▶ **WHAT THE TASK REQUIRES**: Please write out exactly the lines of the data below from the line holding "directions) 4.727 & - \\" through the line holding "AlBN2 & P-4m2", and leave out the rest.

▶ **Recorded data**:
____________
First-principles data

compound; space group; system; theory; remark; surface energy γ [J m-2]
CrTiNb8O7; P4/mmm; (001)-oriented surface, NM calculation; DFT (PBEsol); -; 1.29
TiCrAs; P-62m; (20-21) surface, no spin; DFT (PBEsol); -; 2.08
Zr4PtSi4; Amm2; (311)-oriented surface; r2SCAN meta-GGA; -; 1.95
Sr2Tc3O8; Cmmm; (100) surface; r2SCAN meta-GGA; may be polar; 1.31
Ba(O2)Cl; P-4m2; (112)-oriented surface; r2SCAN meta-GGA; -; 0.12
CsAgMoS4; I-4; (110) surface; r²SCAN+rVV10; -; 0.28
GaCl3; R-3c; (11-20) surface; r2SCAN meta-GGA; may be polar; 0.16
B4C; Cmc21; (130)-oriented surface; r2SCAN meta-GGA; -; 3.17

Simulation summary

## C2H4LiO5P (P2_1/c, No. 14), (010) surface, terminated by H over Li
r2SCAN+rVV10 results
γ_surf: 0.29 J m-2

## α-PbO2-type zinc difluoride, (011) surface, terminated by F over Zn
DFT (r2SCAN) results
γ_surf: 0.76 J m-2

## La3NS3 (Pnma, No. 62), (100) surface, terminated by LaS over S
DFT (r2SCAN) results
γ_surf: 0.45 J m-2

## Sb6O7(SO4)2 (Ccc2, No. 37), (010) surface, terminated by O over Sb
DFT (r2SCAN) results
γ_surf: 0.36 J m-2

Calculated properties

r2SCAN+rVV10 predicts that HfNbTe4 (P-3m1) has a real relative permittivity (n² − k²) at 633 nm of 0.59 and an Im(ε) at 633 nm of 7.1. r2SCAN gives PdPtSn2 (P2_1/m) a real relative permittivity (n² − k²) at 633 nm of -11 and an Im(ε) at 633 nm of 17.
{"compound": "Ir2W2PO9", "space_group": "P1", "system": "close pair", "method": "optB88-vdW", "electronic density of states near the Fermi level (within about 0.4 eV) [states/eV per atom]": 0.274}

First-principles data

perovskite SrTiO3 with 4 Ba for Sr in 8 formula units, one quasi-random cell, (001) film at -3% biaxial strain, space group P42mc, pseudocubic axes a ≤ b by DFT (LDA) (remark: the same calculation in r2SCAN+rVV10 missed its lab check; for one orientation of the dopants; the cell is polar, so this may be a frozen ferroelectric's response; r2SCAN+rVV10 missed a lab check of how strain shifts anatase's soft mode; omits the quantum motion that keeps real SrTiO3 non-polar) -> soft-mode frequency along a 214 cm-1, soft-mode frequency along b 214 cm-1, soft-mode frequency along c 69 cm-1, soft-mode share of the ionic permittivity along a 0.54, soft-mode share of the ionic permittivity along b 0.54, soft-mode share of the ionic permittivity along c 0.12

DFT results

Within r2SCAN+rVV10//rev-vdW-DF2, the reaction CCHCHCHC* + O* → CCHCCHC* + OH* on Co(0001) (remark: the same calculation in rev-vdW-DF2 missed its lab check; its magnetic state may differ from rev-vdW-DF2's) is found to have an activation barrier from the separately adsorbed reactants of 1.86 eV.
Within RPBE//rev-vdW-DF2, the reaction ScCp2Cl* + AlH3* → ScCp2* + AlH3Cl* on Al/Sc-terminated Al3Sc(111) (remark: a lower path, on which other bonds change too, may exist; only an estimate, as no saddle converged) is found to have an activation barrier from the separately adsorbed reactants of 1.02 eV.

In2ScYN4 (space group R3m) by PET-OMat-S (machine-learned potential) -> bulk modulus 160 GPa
____________
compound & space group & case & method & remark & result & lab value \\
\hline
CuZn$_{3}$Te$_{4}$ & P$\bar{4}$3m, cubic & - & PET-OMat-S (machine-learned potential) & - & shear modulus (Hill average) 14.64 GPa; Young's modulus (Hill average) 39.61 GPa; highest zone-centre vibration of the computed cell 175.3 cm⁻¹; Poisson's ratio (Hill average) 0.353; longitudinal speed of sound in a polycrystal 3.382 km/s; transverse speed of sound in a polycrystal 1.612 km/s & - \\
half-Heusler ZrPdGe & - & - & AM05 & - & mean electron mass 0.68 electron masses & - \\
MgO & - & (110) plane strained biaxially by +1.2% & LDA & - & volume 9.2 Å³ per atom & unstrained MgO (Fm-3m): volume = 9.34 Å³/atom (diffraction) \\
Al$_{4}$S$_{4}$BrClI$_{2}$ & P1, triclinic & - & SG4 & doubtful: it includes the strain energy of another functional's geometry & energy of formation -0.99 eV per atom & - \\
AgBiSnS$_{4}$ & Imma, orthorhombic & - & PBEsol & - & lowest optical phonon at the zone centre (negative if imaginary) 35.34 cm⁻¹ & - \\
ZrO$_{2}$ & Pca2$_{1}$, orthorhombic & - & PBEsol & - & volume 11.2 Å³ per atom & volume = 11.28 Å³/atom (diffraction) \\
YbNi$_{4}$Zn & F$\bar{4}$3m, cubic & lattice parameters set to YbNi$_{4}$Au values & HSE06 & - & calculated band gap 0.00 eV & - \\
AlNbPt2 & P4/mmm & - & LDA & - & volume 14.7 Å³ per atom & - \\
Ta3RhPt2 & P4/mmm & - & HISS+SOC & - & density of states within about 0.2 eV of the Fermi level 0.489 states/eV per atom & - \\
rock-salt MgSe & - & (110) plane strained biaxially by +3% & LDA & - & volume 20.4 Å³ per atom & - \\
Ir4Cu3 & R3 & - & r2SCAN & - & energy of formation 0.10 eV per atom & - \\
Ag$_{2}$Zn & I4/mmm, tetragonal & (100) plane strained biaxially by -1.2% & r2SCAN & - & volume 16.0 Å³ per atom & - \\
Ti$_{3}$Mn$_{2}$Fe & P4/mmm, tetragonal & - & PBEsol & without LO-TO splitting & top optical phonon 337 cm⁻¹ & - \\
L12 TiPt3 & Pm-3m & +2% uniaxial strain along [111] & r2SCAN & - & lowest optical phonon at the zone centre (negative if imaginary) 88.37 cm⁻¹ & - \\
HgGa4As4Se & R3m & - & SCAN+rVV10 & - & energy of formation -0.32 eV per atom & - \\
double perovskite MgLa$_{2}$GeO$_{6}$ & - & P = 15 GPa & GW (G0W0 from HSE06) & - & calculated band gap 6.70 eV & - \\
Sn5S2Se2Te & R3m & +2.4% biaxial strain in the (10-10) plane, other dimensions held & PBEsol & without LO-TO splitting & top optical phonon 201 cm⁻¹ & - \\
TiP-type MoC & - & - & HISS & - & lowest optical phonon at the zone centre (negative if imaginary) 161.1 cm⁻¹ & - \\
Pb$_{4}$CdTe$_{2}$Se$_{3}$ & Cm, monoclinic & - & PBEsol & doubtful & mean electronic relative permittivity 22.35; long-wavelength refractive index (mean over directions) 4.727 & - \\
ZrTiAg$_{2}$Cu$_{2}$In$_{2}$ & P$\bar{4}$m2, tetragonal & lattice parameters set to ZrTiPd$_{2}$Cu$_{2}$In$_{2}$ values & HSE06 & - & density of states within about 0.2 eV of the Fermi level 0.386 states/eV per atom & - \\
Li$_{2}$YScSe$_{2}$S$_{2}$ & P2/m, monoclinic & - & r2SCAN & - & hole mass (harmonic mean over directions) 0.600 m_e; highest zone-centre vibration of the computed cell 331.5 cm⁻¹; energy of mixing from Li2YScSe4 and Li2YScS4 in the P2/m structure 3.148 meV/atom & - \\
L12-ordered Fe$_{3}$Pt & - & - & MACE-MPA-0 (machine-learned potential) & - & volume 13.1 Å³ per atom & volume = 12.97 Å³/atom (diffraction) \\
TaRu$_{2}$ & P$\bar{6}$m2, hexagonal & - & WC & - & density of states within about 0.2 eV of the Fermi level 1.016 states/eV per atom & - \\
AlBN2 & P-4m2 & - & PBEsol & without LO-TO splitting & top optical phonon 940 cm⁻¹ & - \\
____________
▶ **RESPONSE TO THIS EXERCISE**:
Pb$_{4}$CdTe$_{2}$Se$_{3}$ & Cm, monoclinic & - & PBEsol & doubtful & mean electronic relative permittivity 22.35; long-wavelength refractive index (mean over directions) 4.727 & - \\
ZrTiAg$_{2}$Cu$_{2}$In$_{2}$ & P$\bar{4}$m2, tetragonal & lattice parameters set to ZrTiPd$_{2}$Cu$_{2}$In$_{2}$ values & HSE06 & - & density of states within about 0.2 eV of the Fermi level 0.386 states/eV per atom & - \\
Li$_{2}$YScSe$_{2}$S$_{2}$ & P2/m, monoclinic & - & r2SCAN & - & hole mass (harmonic mean over directions) 0.600 m_e; highest zone-centre vibration of the computed cell 331.5 cm⁻¹; energy of mixing from Li2YScSe4 and Li2YScS4 in the P2/m structure 3.148 meV/atom & - \\
L12-ordered Fe$_{3}$Pt & - & - & MACE-MPA-0 (machine-learned potential) & - & volume 13.1 Å³ per atom & volume = 12.97 Å³/atom (diffraction) \\
TaRu$_{2}$ & P$\bar{6}$m2, hexagonal & - & WC & - & density of states within about 0.2 eV of the Fermi level 1.016 states/eV per atom & - \\
AlBN2 & P-4m2 & - & PBEsol & without LO-TO splitting & top optical phonon 940 cm⁻¹ & - \\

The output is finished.